There’s a new kid on the wholesale block. Global Liquidity Partners, a small broker-dealer with operations in Chicago and New York, recently entered the business of servicing retail brokers with market making.

The firm was put together by industry veterans and has built a new trading system to support its activities, which will extend to the handling of institutional orders, as well.

The firm sees opportunity. "There’s room for better execution capability," said GLP chief operating officer Kevin Close. "We intend to provide execution quality tailored to the clients’ parameters, whether that’s price improvement, quantity improvement, time of execution and so on."

Close joined the firm from the now defunct middleware vendor Selero, along with Michael Wojcik, who was responsible for marketing a market-making system to exchange specialists.
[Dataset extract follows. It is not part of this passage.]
"between_forms": ["D", "C"], "atoms_that_move_A": [["Rh", 1.8], ["Rh", 1.64], ["Rh", 1.15]], "Rh_at_the_top": {"height_A": -0.87, "neighbours_A": {"Rh": [2.26, 2.3, 2.34]}, "next_atom_beyond_those_A": 2.58, "Voronoi_volume_A3": 13.4, "Bader_charge_e": -0.49}, "top": "A saddle that converged only to 0.13 eV/Å.", "top_over_its_two_ends_eV": {"r²SCAN": [0.14, 0.27]}, "top_over_the_lowest_form_eV": {"r²SCAN": 0.78}}, {"hop": 4, "between_forms": ["B", "D"], "atoms_that_move_A": [["Rh", 2.87], ["Rh", 2.15], ["Rh", 0.93], ["Rh", 0.92]], "Rh_at_the_top": {"height_A": -0.63, "neighbours_A": {"Rh": [2.3, 2.44, 2.54, 2.58], "Ta": [2.32, 2.59]}, "next_atom_beyond_those_A": 2.91, "Voronoi_volume_A3": 13.9, "Bader_charge_e": -0.66}, "top_over_its_two_ends_eV": {"r²SCAN": [0.56, 0.25]}, "top_over_the_lowest_form_eV": {"r²SCAN": 0.89}}], "lowest_route_along_[-101]": {"hops_in_a_repeat": 4, "repeat_A": {"[-101]": 10.75, "[1-21]": 0.0}, "highest_hop": 4, "migration_barrier_eV": {"r²SCAN": 0.89, "PBEsol": 1.25, "RPBE": 0.87}}, "lowest_route_along_[1-21]": {"hops_in_a_repeat": 4, "repeat_A": {"[-101]": 5.37, "[1-21]": 9.31}, "highest_hop": 4, "migration_barrier_eV": {"r²SCAN": 0.89, "PBEsol": 1.25, "RPBE": 0.87}}}], "result": {"in the perfect crystal": {"carried_in_r²SCAN_by": "the Rh vacancy", "activation_energy_eV": {"r²SCAN": 3.7, "PBEsol": 4.07, "RPBE": 3.44}}, "along [-101]": {"carried_in_r²SCAN_by": "the Rh vacancy", "activation_energy_eV": {"r²SCAN": 2.7, "PBEsol": 2.99, "RPBE": 2.51}}, "along [1-21]": {"carried_in_r²SCAN_by": "the Rh vacancy", "activation_energy_eV": {"r²SCAN": 2.7, "PBEsol": 2.99, "RPBE": 2.51}}, "easiest_direction_less_the_perfect_crystal_eV": {"r²SCAN": -1.01, "PBEsol": -1.09, "RPBE": -0.93}, "agreement": "The methods agree on the sign. In r²SCAN, PBEsol and RPBE the activation energy is lower along the interface. They span 0.16 eV, or 15% of the largest.", "log10_rates": {"about": "The common logarithm of (kT/h) exp(−E/kT), per second, with that activation energy as E. The prefactor is assumed, and entropies and correlation are left out, so it may be off by a few powers of ten.", "at_100_C": {"easiest direction": {"r²SCAN": -23.6, "PBEsol": -27.5, "RPBE": -21.0, "spread": 6.5}, "perfect crystal": {"r²SCAN": -37.1, "PBEsol": -42.1, "RPBE": -33.6, "spread": 8.5}}, "at_400_C": {"easiest direction": {"r²SCAN": -7.1, "PBEsol": -9.2, "RPBE": -5.6, "spread": 3.6}, "perfect crystal": {"r²SCAN": -14.6, "PBEsol": -17.3, "RPBE":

Tim Lang, previously in charge of internalized trading at Swiss American Securities, a unit of Credit Suisse, is GLP’s chief executive. Lang runs trading, while Close oversees technology and operations. At Swiss American, Lang’s group made markets in 3,000 securities, handling order flow from customers and other broker-dealers. Swiss American was a Selero client.

Also on board is Dr. Mark Gimple, an early proponent of electronic trading at agency brokerage Reynders Gray, and Christopher Taylor, who ran a large trading operation at Deutsche Bank.

Close bills GLP as a "highly automated algorithm-driven market maker." The firm is owned by a group of investors with ties to Belzberg Technologies, and also clears through Belzberg’s EBS subsidiary. The firm is a member of the CBOE and stock exchange unit through which it makes its markets. The firm is also a member of the Securities Investor Protection Corp., a requirement for broker-dealers that handle customer orders.

The wholesaling business is dominated by five firms: Knight Capital Group, UBS, ATD/Citi, E*Trade Financial and Citadel. That hasn’t stopped others from jumping in. Surge Trading, which launched in 2009 after purchasing the assets of Bernard L. Madoff Investment Securities, has been making inroads. It counts Raymond James, Crowell Weedon and Legent Clearing among its customers, according to the public routing reports.

At least one order-sending firm says there’s room for newcomers, but notes the bigger players still have an edge.

"It’s to our advantage for there not to be too much consolidation," said Patrick Fay, director of equity trading at Great Falls, Mont.-based D.A. Davidson & Co., "for reasons such as the Madoff situation, where a lot of orders didn’t get executed when the firm blew up." He tries to ensure that no more than 25 percent of his flow goes to any one firm.

Still, Fay noted, he has to go where the liquidity is. "There are probably two or three providers that have the best liquidity and best prices," he said. "The larger shops have access to much of the liquidity."